ABOUT THIS TASK:
What does the passage on full-kitting below say on these points?
(a) In which SPaMCAST episode does Joe Schofield call this DONE?
(b) Which class of service on a team's Kanban board did the writer discuss with someone?
(c) How is productive capacity defined?

QUOTED PASSAGE:

┏━━

I am pretty sure that Steve and Daniel might disagree with me, but I find the concept of full-kitting one of the most important ideas in Tame your Work Flow.  Chapter 17 provides more explanation for the concept. My involvement in software development, enhancements, maintenance, package and hardware installation, and configuration has made it very clear to me that flow needs to be a paramount concern. Value only accrues by getting work into the hands of the people that will use it and then having it operate correctly (delivering stuff nobody wants or that does not work is not flow or done).  Joe Schofield in SPaMCAST 619 calls this DONE. If you accept that flow is critical to predictability and delivering value, then the idea of full-kitting makes a huge amount of sense.

Full-kitting’s goal is to ensure that once a piece of work starts to be worked on it is not interrupted until it is “completely finished and delivered.”  For example, I recently was discussing why a team had an “on hold” class of service on their Kanban board. The answer was, “our three stakeholders regularly have us change what we are working on and do something else.” Had this been the first time I heard a statement like this I would have been shocked; unfortunately I was not. Many times stakeholders don’t carefully consider their needs and then jump the queue when something predictable comes up. I once worked with a team that supports marketing communications when scientists the organization funds when they win Nobel Prizes. Even in the off years when none of scientists win there is a huge amount of business and systems preparation just in case.  Many times the requirements arrive at the last second as if the Nobel Prize timeline snuck up on someone. This is one of self-inflicted stop and go scenarios envisioned by the authors. Pre-empting this scenario and others is what full-kitting is all about. 

As with anything that smacks of overhead or pre-planning there is always a chorus of people suggesting that there is not time and coding needs to start now! If you harvest excess capacity in the process there is always time to make sure things go smoothly. Steve and Daniel argue throughout the book that changes or use of time that does not involve the constraint will not impact the impact throughput. In this chapter they identify four types of capacity. 

  1. Productive capacity is the capacity required to get the work done (this is total touch time).
  2. Protective capacity is the capacity needed to allow the system to absorb small bumps without affecting the system’s performance and keep the constraint busy.

┗━━

GIVEN MATERIAL:
┏━━

DFT results

Task: estimate the MACE-MPA-0 (machine-learned potential) result for ordered Zn0.5Hg0.5S0.5Te0.5 (space group R3m).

┗━━

SOLUTION BELOW:
(a) SPaMCAST 619.
(b) The "on hold" class of service.
(c) It is the capacity required to get the work done (total touch time).